## PROBLEM DESCRIPTION
Copy all lines containing the string "Cmcm" from the records below.

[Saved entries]
============================================================

DFT results

Compound; Space group; Theory; Result
La3AgAl3Sn2; P-62m; DFT (r2SCAN); "plasma frequency 2.86 eV; root-mean-square Fermi velocity 4.32 ×10⁵ m/s; electrical resistivity times electron MFP 26.8 ×10⁻¹⁶ Ω m²; plasma frequency along the direction where it is lowest 2.39 eV; largest principal plasma frequency 3.07 eV; product of bulk resistivity and mean free path (ρ0λ) along the optimal axis 23.6 ×10⁻¹⁶ Ω m²"
Nb3TeI4Cl3; P3m1; r²SCAN+rVV10; "ratio of bulk to shear moduli (K/G) 1.68; longitudinal wave speed cL 2.90 km/s; S-wave velocity VS 1.67 km/s; mean sound speed 1.85 km/s; θ_Debye 179 K; theoretical minimum κL 0.36 W m⁻¹ K⁻¹"
L21 ScCu2Al; -; DFT (r2SCAN); "ε″ (interband, 3 eV) 8.3; ε″ (interband, 5 eV) 9.9"
YHBrCl; R3m; r²SCAN+rVV10; "mean Bader atomic volume of yttrium 13.6 Å³; mean Bader atomic volume of hydrogen 7.4 Å³; mean Bader atomic volume of bromine 33.0 Å³; mean Bader atomic volume of chlorine 29.2 Å³"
Q: What does rev-vdW-DF2 give for K4NiO4 (C2/m) (no spin) (remark: doubtful: it includes the strain energy of another functional's geometry)?
A: The energy relative to the ferromagnetic start is 302.5 meV per Ni atom.

Q: What does hybrid DFT (HSE06) give for InTa3Bi5 (P6/mmm) (on the lattice of InTi3Bi5)?
A: The calculated band gap is 0.0 eV.

Task: estimate the CAM-B3LYP result for CdHg5SSe5 (P3m1).
Answer: calculated smallest direct gap 2.421 eV

Q: What does r²SCAN-L give for Pd2Pb (P63/mmc)?
A: The density of states within about 0.2 eV of the Fermi level is 0.523 states/eV per atom.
DFT results

crystal  space group  system  functional  remark  result  lab value
WS2  -  sheet, -2% biaxial strain in its plane  DFT (PBE)  -  strain energy Es 12.69 meV per atom; average in-plane stress (tensile positive) -3.326 N/m  -
cubic perovskite strontium zirconium trioxide  -  -  SCAN  doubtful  orientationally averaged effective hole mass (harmonic average) 1.264 m_0  -
ordered Hf₀.₅Ti₀.₅B₂  P6/mmm  uniaxial strain ε = +3.6% along [0001]  WC  -  minimum optical phonon frequency ω_min at the Γ point (imaginary modes negative) 211.3 cm^-1  -
MgZnSi₂N₄  P2₁  uniaxial strain ε = -0.8% along [100]  PBE+D3  doubtful  orientationally averaged effective hole mass (harmonic average) 1.283 m_0  -
ordered Sn₁.₅Ge₀.₅C  P3m1  -  r2SCAN meta-GGA  doubtful: it includes the strain energy of another functional's geometry  E_form 0.72 eV/atom  -
PbHf3Se8  Cmmm  -1.5% uniaxial strain along [010]  RPBE  -  D(E) averaged from about 0.4 eV below to about 0.4 eV above EF 0.424 states/eV per atom  -
gamma-tellurium(IV) oxide  P2₁2₁2₁  +1.5% biaxial strain parallel to (001)  DFT (PBE)  -  volume 17.2 A^3/atom  unstrained TeO2 (P212121): volume = 15.23 Å³/atom (diffraction)
disilver selenide (Ag₂Se)  Cmcm  input space group Pnma, No. 62  SevenNet-0 (machine-learned potential)  -  GH 6.93 GPa; Young's modulus E in the Hill approximation 18.93 GPa; ΔE relative to Cmcm 0.00 meV per atom; polycrystalline Poisson's ratio ν (Hill average) 0.365; polycrystalline longitudinal elastic wave velocity vl 2.204 km s⁻¹; vt (polycrystal) 1.015 km s⁻¹  -
TiWO5  Pmc21  -2% biaxial strain in the (001) plane  DFT (PBE)  doubtful  orientationally averaged effective hole mass (harmonic average) 3.702 m_0  -
Na3As-type trisodium antimonide  -  -1.2% biaxial strain parallel to (112̄0)  DFT (PBEsol)  -  minimum optical phonon frequency ω_min at the Γ point (imaginary modes negative) 45.23 cm^-1  -
rocksalt lithium hydride  -  under biaxial strain of -3.6% in the (111) plane, other dimensions fixed  PBE+D2  -  calculated band gap 2.75 eV  -
CoPt₂Cu  Pmmm  -  EAM (force field)  -  minimum optical phonon frequency ω_min at the Γ point (imaginary modes negative) 71.44 cm^-1  -
GaAlB₂N₄  Amm2  uniaxial strain ε = +1% along [100]  DFT-LDA  doubtful  me* 0.49 m_0  -
ordered MoS₀.₅Se₁.₅  -  ultrathin sheet, +1.5% in-plane biaxial strain  DFT (PBEsol)  doubtful  E_vac − E_VBM 5.72 eV  -
PtNiSi  F4̄3m  at a pressure of 2.5 GPa  MACE-MPA-0 (machine-learned potential)  without LO-TO splitting  highest-frequency Γ mode without LO–TO splitting 252 cm^-1  -
Hf3CN2  C2/m  C2/m order with 50% unlike pairs  rSCAN  doubtful: it includes the strain energy of another functional's geometry  E_form -1.80 eV/atom  -
Mn6FeNi7  P4/mmm  -  MEAM (force field)  -  minimum optical phonon frequency ω_min at the Γ point (imaginary modes negative) 56.46 cm^-1  -
MoSnO₄  Cmmm  -  DFT-LDA  -  net magnetic moment μ 0.00 μB per atom  -
In₃Ga₅TeSe₇  Cm  -  PBE+D3  doubtful: it includes the strain energy of another functional's geometry  E_form -0.54 eV/atom  -
HfZr2TiO8  P-42m  -  DFT (PBE)  without LO-TO splitting  highest-frequency Γ mode without LO–TO splitting 715 cm^-1  -
magnesium chromate(VI) (MgCrO₄)  Cmcm  uniaxial strain ε = +1% along [001]  DFT (PBEsol)  -  maximum distance from Mg to its first-shell neighbors 2.107 angstrom; mean lateral strain ε_lat -0.172 %  -
HfWTi₂O₈  Cmm2  -  HSE06 hybrid DFT  -  net magnetic moment μ 0.17 μB per atom  -
LiMnVF₆  P4₂nm  -  MS2  doubtful: it includes the strain energy of another functional's geometry  E_form -2.87 eV/atom  -
alpha′-CoFe  -  under biaxial strain of -3.6% in the (001) plane, other dimensions fixed  MEAM (force field)  -  minimum optical phonon frequency ω_min at the Γ point (imaginary modes negative) 323.9 cm^-1  -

Q: What does HSE give for a Si dangling bond (backed by two Si and one Ge) with added H near the interface of HfO2/SiO2 on Si0.5Ge0.5(001) strained to Si (0.6 Å deep in Si$_{0.5}$Ge$_{0.5}$ from interface 4, the bottom (001) face of Si$_{0.5}$Ge$_{0.5}$ in contact with SiO$_{2}$) (remark: one site in one model; shallow levels aren't counted; a lower structure may be missing)?
A: The charge state with the lowest formation energy at every Fermi level in the Si$_{0.5}$Ge$_{0.5}$ gap is 0.00 e.

Q: What does r²SCAN give for an O vacancy in the near-interface region of SiO$_{2}$ on strained Si$_{0.5}$Ge$_{0.5}$(001) (matched to Si) (Si$_{0.5}$Ge$_{0.5}$ side of interface 2, depth 0.1 Å, 2 Si first neighbours) (remark: one site in one model; shallow levels aren't counted)?
A: The charge state with the lowest formation energy at every Fermi level in the Si$_{0.5}$Ge$_{0.5}$ gap is 0.00 e.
ScHf2Ir4Zn [R-3m] by r²SCAN → Sc 3d PDOS at EF (states/eV/Sc atom) 0.15, Hf 5d PDOS at EF (states/eV/Hf atom) 0.24, Ir 5d PDOS at EF (states/eV/Ir atom) 0.54, Zn 3d PDOS at EF (states/eV/Zn atom) 0.003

Calculated properties

cubic Mo2VNb (space group #216) / LAK / computed band gap 0.00 eV
monoclinic Mg2BaAs2 (space group #12) / DFT-LDA / computed band gap 0.99 eV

============================================================

## COMPLETED EXERCISE
disilver selenide (Ag₂Se)  Cmcm  input space group Pnma, No. 62  SevenNet-0 (machine-learned potential)  -  GH 6.93 GPa; Young's modulus E in the Hill approximation 18.93 GPa; ΔE relative to Cmcm 0.00 meV per atom; polycrystalline Poisson's ratio ν (Hill average) 0.365; polycrystalline longitudinal elastic wave velocity vl 2.204 km s⁻¹; vt (polycrystal) 1.015 km s⁻¹  -
magnesium chromate(VI) (MgCrO₄)  Cmcm  uniaxial strain ε = +1% along [001]  DFT (PBEsol)  -  maximum distance from Mg to its first-shell neighbors 2.107 angstrom; mean lateral strain ε_lat -0.172 %  -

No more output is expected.